Saturday, January 16, 2016

Gold 2011-2016 Bear Market Review

For now I think a Cycle degree top for 2011 can still hold. As much I would love to give you some long winded story about how gold is going to the moon, I can't until we have the US dollar also declining at the same time. Obviously with all the fear and uncertainty in the world today you would figure that gold would be soaring. Sorry to disappoint you on that, but that has always been a myth created when they need a desperate reason to explain why gold is going up. 

Most of the time gold crashes or turns into a bear market because stock mania returns. This started in 2011, and gold reacted perfectly to the rally in the general stock markets and the US dollar. Even with stocks crashing gold seems like it has a bad attitude and really doesn't seem to care. 

Gold stocks have taken an even more severe beating, with the XAU is already completing a complete bull market retracement. The HUI still has some to go before it does the same thing, but this bear market is not over just yet. There is also a US gold index called XGD which made some very nice potential impulse waves. I will post it once I have a closer look at it. 

I work on this gold bear market as much as I can and I always end up printing it out. I also invert it as that alone helps to see this bear market in a different light. The first thing you may see is the bottom trend line still pointing to a major decline. Don't freak out just yet, because we are not in an impulse decline where trends travel between two lines. I also cannot get this bear market into the standard triangle.  My lines are all parallel to each other except where I may have the Intermediate degree running triangle. 
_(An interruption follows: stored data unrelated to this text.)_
r²SCAN run on tetragonal ordered Zr0.8Ti0.2N (I4/m, #87) finished: bulk elastic modulus = 263 GPa
GGA-PBEsol run on orthorhombic Ti2Pd3 (Cmcm, #63) finished: bulk elastic modulus = 177 GPa
r²SCAN run on monoclinic Ca2MnTaO6 (P2_1/m, #11) finished: bulk elastic modulus = 160 GPa
r2SCAN+rVV10 run on beta-V2O5 (P2_1/m, #11) finished: bulk elastic modulus = 66 GPa [experiment: V2O5 (Pmmn): bulk modulus = 50 GPa]
r2SCAN+rVV10 run on trigonal Li3LaBi2 (P-3m1, #164) finished: bulk elastic modulus = 40 GPa
r²SCAN run on Cr3Si-type Zr3Hg finished: bulk elastic modulus = 110 GPa
r²SCAN run on ScNi4Si2 (P42/mnm) finished: bulk elastic modulus = 180 GPa
r²SCAN run on orthorhombic Nb3GaN (Cmcm, #63) finished: bulk elastic modulus = 220 GPa
r2SCAN+rVV10 run on BeSiP2 (I-42d) finished: bulk elastic modulus = 101 GPa
r²SCAN run on monoclinic LaZrTa3O11 (C2, #5) finished: bulk elastic modulus = 173 GPa
r2SCAN+rVV10 run on Sr2MgAs2 (Ibam) finished: bulk elastic modulus = 46 GPa
r2SCAN+rVV10 run on orthorhombic LiLa3Se4 (Cmmm, #65) finished: bulk elastic modulus = 60 GPa
r²SCAN run on orthorhombic ordered CuTe0.25S0.75 (Pmn2_1, #31) finished: bulk elastic modulus = 80 GPa
r²SCAN run on RbCu2TaTe4 (Ama2) finished: bulk elastic modulus = 19 GPa
r2SCAN+U run on trigonal MnO2 (P-31m, #162) finished: bulk elastic modulus = 239 GPa [experiment: MnO2 (pyrolusite, P42/mnm): bulk modulus = 260 GPa (isothermal)]
r²SCAN run on Cd2OS (I-42d) finished: bulk elastic modulus = 81 GPa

Many may say that this bear market has been one of the longest, but I have counted out bear markets that have lasted 13 or 19 years. It all depends on what you call a bear market. Any bull market that gets completely retraced is just a big bear market rally. It took silver 13 years once from 1919-1932, and then again it took silver another 13 years to decline from 1980 to 1993. It took gold about 19 years to do the same thing. Each rally during its bear market was completely retraced.

I am not saying that we are still going to suffer another 8-10 year bear market as this market is already oversold. The bullish consensus has not pushed low enough to warrant a super bull market but a net .618 rally can always happen. This would push gold to about the $1600 price level if a big zigzag is in play.  There are about 5 choices, how high any counter rally can go, but it depends on the pattern that is made during the rally. This makes forecasting a top, a futile Fibonacci effort, as millions of ratios are active at any one time. 
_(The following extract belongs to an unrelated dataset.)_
{"compound": "RbK₂H₂F", "space_group": "I4/mmm, tetragonal", "system": "+1.5% biaxial strain in the (001) plane", "method": "M08-SO", "calculated smallest direct gap [eV]": 6.735}
{"compound": "GaAl2P3", "space_group": "P3m1", "system": "at 2 GPa", "method": "DFT (LDA)", "calculated smallest direct gap [eV]": 2.169}
{"compound": "ordered Sc₀.₂₅In₀.₅Ga₀.₂₅N", "space_group": "C2/m, monoclinic", "method": "MS0", "calculated smallest direct gap [eV]": 1.482}
{"compound": "ZrPd₂O₆", "space_group": "P3̄1m, trigonal", "system": "-1% uniaxial strain along [1-100]", "method": "DFT (LDA)", "calculated smallest direct gap [eV]": 1.172}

The $1050 price level is still holding but I am not optimistic that it will hold as the present rally has broken from its impulse pattern. In 2013 gold changed direction and the overlapping waves really started to come out of hiding. Diagonal waves are a good sign as they precede a change in direction and usually are followed by very violent moves. Any triangles are also good signs as they precede a change in degree. If I have an Intermediate degree decline, then I must stop at a Primary degree bottom. 

Using the February contracts the gold/oil ratio hit 37:1 last week, which is another new extreme reading!